11-20 for your average women.
21-30 for truly gorgeous women.
(A more detailed explanation of this scale can be found on his cd, Unreleased on the track, "Better Than You" beginning at the 13:27 mark.) For the purpose of this blog post, I'll be using the 1-10 scale we're all accustomed to.
Years ago while at a bachelor party, two women, a blond and a brunette were hired to "entertain". Neither woman was particularly attractive but the brunette was much more attractive than the blonde. So let's say they were a 5 and a 3 respectively. At the beginning of their performance, the bulk of the men focused their attention on the brunette because of the obvious disparity in attractiveness. However, as the night continued, a g-spot vibrator found itself in the middle of this pandemonium and eventually, in the middle of the blonde's inner labia. A twist of a dial and several plunges later, it's monsoon season. Within seconds, it was as if someone pulled the cord on the bird's tail during the Flintstones opening theme because ALL attention was centered on this hag with the nifty parlor trick. The more she squirted, the more money piled near her. The more it piled, the more the brunette picked up. She could because she was no longer busy dealing with attending to needy gentleman. They were busy being astonished by the woman whose vagina water conjured up references of early nineties Starburst commercials. A very important lesson was learned by me that day.
"How could he/she be with her/him?" A question that before the night of that bachelor party I couldn't possibly wrap my head around. People dating out of their league and achieving. Seal gets Heidi Klum? If the natural order of things truly existed, even fairy tale publishers are laughing you out of the office if you try to pitch that chaos.
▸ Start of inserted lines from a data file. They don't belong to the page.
At the rSCAN level, BiNi2F9 (P321) shows a magnetic moment of 0.17 μB/atom.

At the r2SCAN+D3(BJ) level, As$_4$Te$_3$S$_3$ (Cm) (+2.4% biaxial strain in the (001) plane) (remark: doubtful) shows an effective mass of electrons of 0.28 m0.

At the LAK level, InAl$_4$As$_4$Sb (I$\bar{4}$m2) shows a volume of 26.1 A^3/atom.

When CdSnP2 (I-42d) is measured, the band gap is 1.16 eV (300 K, reflectance spectra). According to DFT (PBEsol), CdSnP$_2$ chalcopyrite has a calculated VBM–CBM gap of 0.37 eV.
First-principles data

With PBEsol, we obtain for YbVO4 (space group I41/amd) a mean electron mass of 1.11 electron masses.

First-principles data

| Crystal | System | Theory | Remark | Log10 of the rate constant of the reaction from the adsorbed state in s⁻¹ (250 °C) |
|---|---|---|---|---|
| methylated amorphous SiO2 with 2.8 Si-CH3/nm² and 1.4 OH/nm² (model of SiOCH) | reaction O-[C3H9Si]* + Ru(EtCp)2 → O-Ru(EtCp)* + [C3H9Si]EtCp (Ru(EtCp)2 = bis(ethylcyclopentadienyl)ruthenium) at a full inhibitor layer of (dimethylamino)trimethylsilane (bound by SiMe3(NMe2) + H* → SiC3H9* + C2H7N; 0.7 per nm²), 10 Pa gas pressure, 1.45 nm² cell | transition-state theory on ωB97M-V//r2SCAN+rVV10 | not checked against measurements; a higher saddle may lie on the way; from a constrained structure, not a true saddle; one patch of a glass that a learned potential made; the slab may have a lower form; with estimated vibrations | -24.1 |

So how does one make up a three or more point disparity without being able to sing like Seal? I don't have a clue how women pick them but I'm sure money and status help. I do however know what most men do.
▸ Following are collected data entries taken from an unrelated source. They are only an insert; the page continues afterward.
Simulation summary

formula	space group	system	functional	result
PbPt2O6	Pbcn	temperature: 300, grain: 50	Boltzmann equation in PET-MAD, on a structure that the potential relaxed and DFT didn't	average lattice thermal conductivity at room temperature from the Boltzmann transport equation with a machine-learned potential 10.01 W/m·K; κL along the highest-κL direction (BTE, MLIP, 300 K) 10.82 W/m·K; smallest principal value of the MLIP-based BTE lattice thermal conductivity tensor at room temperature 9.48 W/m·K; κph anisotropy ratio (max/min, 300 K, MLFF + BTE) 1.14; isotopically pure mean κL at room temperature (MLIP, BTE) 10.04 W/m·K; average phonon linewidth as a percentage of frequency at room temperature from a BTE calculation with a machine learning potential (MLP) 1.19 %
Al2Ge2S7	Pmn21	-	DFT-r2SCAN	K0 24 GPa
FeNbO8Ti2	Amm2	-	PBEsol, on the structure from r²SCAN+U	ε∞ (PBEsol) 8.89
Hf4N5	I4/m	(130) slab	DFT-r2SCAN	work function 2.62 eV
MgMoN4W	P2/m	(101) slab	DFT-r2SCAN	surface energy γ 2.77 J/m^2
BaO6Ru3	Cmcm	-	DFT-r2SCAN	K0 100 GPa
FeO3Y	R3c	-	r²SCANh	formation energy -2.85 eV per atom
C4NbTi3	I4/mmm	-	isotropic Eliashberg theory in PBEsol	superconducting transition temperature from isotropic Eliashberg theory 0.8 K
BiMnO4Pb	P21	-	r²SCAN+U	site magnetic moment (max.) 3.40 Bohr magnetons; net magnetization 0.41 T; energy by which FM order is favored over the best competing order 3 meV per magnetic atom
Ti2B3O8	C2	-	r²SCAN+U	K0 234 GPa
Cu2RaSnTe4	P3121	-	r²SCAN+rVV10	crystallographic density Dx 6.25 g/cm3; formation energy ΔEcp relative to the most competing phases 34 meV atom⁻¹; E_coh per atom 3.52 eV per atom
LiO6TaW	R3	-	DFT-HSE06	calculated band gap Eg 4.45 eV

Most men have two grades (physical appearance and sexual prowess) but we typically only discuss the appearance grade and that is to the advantage of the informed female. Men do not average out to get their final score for a woman. They drop the lower score of the two. So in the case of the bachelor party, while the brunette looked like a 5, the blonde that looked like a 3, ho'd like a 7. If a decent fella is with a complete wreck of a woman, and it's not a sugar momma situation, there's a great possibility that she is deliciously filthy. We are in the home stretch of 2013 and pretentious people might want to get a clue that the sexiest word in the English language is an enthusiastic "okay". "Don't" and "won't" are your prerogative and your wishes should be respected, but the presumption that your significant other won't search for or find "can", "will", and "Wait, people DON'T do that?" is thought process at best reserved for Disney princess movies.
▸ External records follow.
We ran r2SCAN meta-GGA on a dilute Os impurity in Nb2V2C3 [No. 12] and found that its ΔH_sol(Os) is 1.57 eV, its enthalpy of dissolution per Os atom at saturation is 2.25 eV and its volume change per Os solute atom is 1.0 Å³.
We ran r2SCAN meta-GGA on a dilute Os impurity in Ta5Si3N [No. 193] and found that its ΔH_sol(Os) is 0.31 eV, its enthalpy of dissolution per Os atom at saturation is 0.88 eV and its volume change per Os solute atom is -3.9 Å³.
We ran r2SCAN meta-GGA on a dilute Os impurity in Zr5Si4 [No. 92] and found that its ΔH_sol(Os) is 0.30 eV, its enthalpy of dissolution per Os atom at saturation is 1.06 eV and its volume change per Os solute atom is -14.4 Å³.
We ran r2SCAN meta-GGA on a dilute Os solute in La3Ir2 [R-3] and found that its ΔH_sol(Os) is 0.49 eV, its enthalpy of dissolution per Os atom at saturation is 0.49 eV, its volume change per Os solute atom is -3.3 Å³ and its binding energy between a vacancy and a solute Os atom is -0.09 eV.
When a dilute Os impurity in TiTa3C4 [No. 221] is calculated with r2SCAN meta-GGA, the ΔH_sol(Os) is 2.53 eV, the enthalpy of dissolution per Os atom at saturation is 2.53 eV and the volume change per Os solute atom is 0.0 Å³.
We ran r2SCAN meta-GGA on a dilute Os impurity in Hf4ZrN5 [No. 87] and found that its ΔH_sol(Os) is 3.58 eV, its enthalpy of dissolution per Os atom at saturation is 3.58 eV and its volume change per Os solute atom is -3.8 Å³.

Ladies, drop that holier than thou attitude and put your man in your mouth, you prudes. Guys, at least let her put the vibrator near your asshole. It won't make you a sissy. Because at a certain point, the barely tolerable guy in the office that can finger your girl to an orgasm that sends her world crashing down like limbo in Inception or the custodian lady that can start at the tip of a 7" and end up Eskimo kissing your man's belly button is going to garner far more attention than you're going to be able to defend against. Don't just look it. Ho like it.